Re: Fwd: Wired 4.09 p. 130: Lost in Translation

From: Michael Everson (everson@indigo.ie)
Date: Wed Aug 28 1996 - 06:25:08 EDT


At 11:39 1996-08-27, David Beroff wrote:

>Subject: Wired 4.09 p. 130: Lost in Translation
>From: David Beroff, d4b@inet.bis.adp.com
>
>Interesting 16-bit vs. 32-bit issue for
>characters. (I guess nobody seriously
>considered 24-bit characters?)
>
>Anyway, I have an even more radical idea.
>Could Unicode support variable-length
>characters, so that one or more Unicode
>values would mean "shift"? This would
>allow quite a number of Chinese (etc.)
>characters to be represented in the
>second Unicode byte-pair.
>
>Or am I being way too whimsical?
>
>-- David Beroff <d4b@bis.adp.com>

"Decomposed" Latin characters are an example of variable-length encoding.
In Implementation Level 1 of 10646, restricting oneself to the BMP, all
characters used in text are 16-byte characters, so A and A WITH ACUTE are
the same. When combining characters are used in Implemention Level 3,
characters' identities cannot be trusted, because A might be A or it might
be A WITH ACUTE, or it might be A WITH ACUTE AND DOT BELOW, or it might be
A WITH ACUTE AND DIAERESIS AND DOT BELOW.... is there a limit?

Unicode and 10646 are not the same in this regard, in that Unicode assumes
Level 3 all the time. But it seems that it makes software more complex,
precisely because you don't know when A is A and when it is something else,
unless your software keeps checking ahead, and ahead, and ahead until it
finds something that's not combining.

Which it would have to do even for English and kiSwahili!

--
Michael Everson, Everson Gunn Teoranta
15 Port Chaeimhghein Íochtarach; Baile Átha Cliath 2; Éire (Ireland)

__________

**Questions to answer:**
a - List the four things that, according to the message about variable-length characters in Unicode, A might be when combining characters are used in Level 3.
b - Which level does Unicode assume all the time, as stated in the message about variable-length characters in Unicode?

__________

Calculated properties

## CoCu2 (P-3m1)
r2SCAN results
volume: 11.3 Å³ per atom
With r2SCAN+D3, we obtain for monoclinic MgTiO2(OH)2 in P2_1/c a volumetric mass density of 3.53 g cm⁻³ and an energy above the convex hull of competing phases of 18 meV/atom.
Calculations on rhombohedral LaAl2Ge2 in R-3m with PBE yield a volumetric mass density of 4.72 g cm⁻³, an energy above the convex hull of competing phases of 31 meV/atom, a crystal binding energy relative to isolated atoms of 4.16 eV/atom and a N(EF) of 0.19 per eV per atom.
Calculations on hexagonal NbBS in P6_3/mmc with r2SCAN+rVV10 yield a volumetric mass density of 5.36 g cm⁻³, an energy above the convex hull of competing phases of -42 meV/atom, a crystal binding energy relative to isolated atoms of 6.46 eV/atom and a N(EF) of 0.10 per eV per atom.
Calculations on tetragonal Hg3Cl2 in I4/mmm with r2SCAN+D3 yield a volumetric mass density of 6.92 g cm⁻³ and an energy above the convex hull of competing phases of 90 meV/atom.
Calculations on rhombohedral YCo2Si in R-3m with PBE yield a volumetric mass density of 6.04 g cm⁻³, an energy above the convex hull of competing phases of 104 meV/atom, a crystal binding energy relative to isolated atoms of 5.19 eV/atom and a N(EF) of 0.88 per eV per atom.
Calculations on monoclinic Tl2PbSb2O5 in Cm (no spin) with vdW-DF-cx yield a volumetric mass density of 7.79 g cm⁻³.
With r2SCAN, we obtain for TaW3C in P4/nmm (no spin) a volumetric mass density of 17.50 g cm⁻³, a crystal binding energy relative to isolated atoms of 8.12 eV/atom and a N(EF) of 0.51 per eV per atom.
With r2SCAN+rVV10, we obtain for triclinic vanadium(III) sulfate in P1 a volumetric mass density of 2.82 g cm⁻³ and a crystal binding energy relative to isolated atoms of 4.90 eV/atom.
With r2SCAN, we obtain for monoclinic Mg7Au in C2/m a volumetric mass density of 3.62 g cm⁻³, an energy above the convex hull of competing phases of 69 meV/atom, a crystal binding energy relative to isolated atoms of 2.07 eV/atom and a N(EF) of 0.34 per eV per atom.
With r2SCAN, we obtain for BiRuTcO6 in P-31c a volumetric mass density of 7.23 g cm⁻³, an energy above the convex hull of competing phases of 46 meV/atom and a crystal binding energy relative to isolated atoms of 4.90 eV/atom.
With PBE, we obtain for cubic PbVO3 a volumetric mass density of 8.59 g cm⁻³, an energy above the convex hull of competing phases of 115 meV/atom, a crystal binding energy relative to isolated atoms of 5.39 eV/atom and a N(EF) of 0.42 per eV per atom.
With r2SCAN+U, we obtain for tetragonal Cs6V2Cl7F5 in P4/mmm a volumetric mass density of 3.86 g cm⁻³ and an energy above the convex hull of competing phases of 34 meV/atom.
Calculations on rhombohedral La4Ti3O12 in R-3 with r2SCAN yield a volumetric mass density of 6.32 g cm⁻³, an energy above the convex hull of competing phases of 9 meV/atom and a crystal binding energy relative to isolated atoms of 7.01 eV/atom.
Calculations on Ca2CdTeO6 in P21/c with r2SCAN yield a volumetric mass density of 5.40 g cm⁻³, an energy above the convex hull of competing phases of -2 meV/atom and a crystal binding energy relative to isolated atoms of 4.64 eV/atom.
Calculations on cubic Hg3Te2Br2 in I2_13 with r2SCAN yield a volumetric mass density of 7.33 g cm⁻³, an energy above the convex hull of competing phases of -49 meV/atom and a crystal binding energy relative to isolated atoms of 1.66 eV/atom. Experiment gives it a density of 7.59 g/cm³ (cubic, calculated from X-ray cell).
Calculations on ZnMnF6 in R-3 with PBE yield a volumetric mass density of 3.81 g cm⁻³, an energy above the convex hull of competing phases of -63 meV/atom and a crystal binding energy relative to isolated atoms of 3.83 eV/atom.
Calculations on NaBi(IO3)4 in P1 with PBE yield a volumetric mass density of 4.96 g cm⁻³ and an energy above the convex hull of competing phases of 29 meV/atom.
Calculations on URe2 in Cmcm with PBE yield a volumetric mass density of 18.63 g cm⁻³, an energy above the convex hull of competing phases of -12 meV/atom, a crystal binding energy relative to isolated atoms of 7.33 eV/atom and a N(EF) of 1.53 per eV per atom.
With r2SCAN, we obtain for La2CuSbS5 in Ima2 a volumetric mass density of 5.31 g cm⁻³, an energy above the convex hull of competing phases of -2 meV/atom and a crystal binding energy relative to isolated atoms of 4.77 eV/atom.
Calculations on monoclinic Li2OsO3 in C2/m with r2SCAN yield a volumetric mass density of 7.84 g cm⁻³ and a crystal binding energy relative to isolated atoms of 4.94 eV/atom.
With PBE, we obtain for monoclinic potassium tetrachlorozincate in P2_1 a volumetric mass density of 2.18 g cm⁻³, an energy above the convex hull of competing phases of -23 meV/atom and a crystal binding energy relative to isolated atoms of 2.92 eV/atom.
Calculations on NbS in Pnma with PBE yield a volumetric mass density of 6.51 g cm⁻³, an energy above the convex hull of competing phases of 51 meV/atom, a crystal binding energy relative to isolated atoms of 5.99 eV/atom and a N(EF) of 0.64 per eV per atom.
Calculations on rhombohedral MnReF6 in R-3 with r2SCAN+U yield a volumetric mass density of 5.31 g cm⁻³ and an energy above the convex hull of competing phases of -51 meV/atom.
Calculations on BaIn2Sn4 in Cc with PBE yield a volumetric mass density of 5.51 g cm⁻³, an energy above the convex hull of competing phases of 42 meV/atom and a crystal binding energy relative to isolated atoms of 2.97 eV/atom.
Calculations on VTeS in C2/m with r2SCAN yield a volumetric mass density of 4.89 g cm⁻³, an energy above the convex hull of competing phases of 105 meV/atom, a crystal binding energy relative to isolated atoms of 4.09 eV/atom and a N(EF) of 0.41 per eV per atom.
Calculations on cubic holmium nitride in Fm-3m with r2SCAN yield a volumetric mass density of 10.38 g cm⁻³. In the lab, HoN (Fm-3m) shows a density of 10.26 g/cm³ (cubic, theoretical).
Calculations on Mg3FeAl9Si5 in P-62m with r2SCAN yield a volumetric mass density of 2.89 g cm⁻³, an energy above the convex hull of competing phases of 32 meV/atom, a crystal binding energy relative to isolated atoms of 3.71 eV/atom and a N(EF) of 0.21 per eV per atom.
Calculations on MgBe2(PO4)2 in C2 with r2SCAN+U yield a volumetric mass density of 2.88 g cm⁻³.
Calculations on LiMnS2 in I-42d with r2SCAN+rVV10 yield a volumetric mass density of 2.78 g cm⁻³, a crystal binding energy relative to isolated atoms of 3.83 eV/atom and a N(EF) of 0.342 per eV per atom.
Calculations on Li2NiSi in F-43m with PBE yield a volumetric mass density of 3.60 g cm⁻³, an energy above the convex hull of competing phases of 14 meV/atom, a crystal binding energy relative to isolated atoms of 3.50 eV/atom and a N(EF) of 0.42 per eV per atom.
With r2SCAN, we obtain for CsTlPb in P1 (no spin) a volumetric mass density of 6.72 g cm⁻³ and a crystal binding energy relative to isolated atoms of 2.08 eV/atom.
Calculations on Hf2Au2In in P42/mnm with r2SCAN yield a volumetric mass density of 14.46 g cm⁻³, an energy above the convex hull of competing phases of 23 meV/atom, a crystal binding energy relative to isolated atoms of 4.91 eV/atom and a N(EF) of 0.37 per eV per atom.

Simulation summary

With DFT (r2SCAN), we obtain for B1 tantalum carbide a volume of 11.1 Å3/atom. In the lab, it shows a volume of 11.04 Å³/atom (diffraction).
With DFT (PBEsol), we obtain for Al4GaInP6 [C222, #21] a ΔE_f of -0.48 eV/atom.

__________

**Set of answers:**
a -
- A
- A WITH ACUTE
- A WITH ACUTE AND DOT BELOW
- A WITH ACUTE AND DIAERESIS AND DOT BELOW

b - Level 3.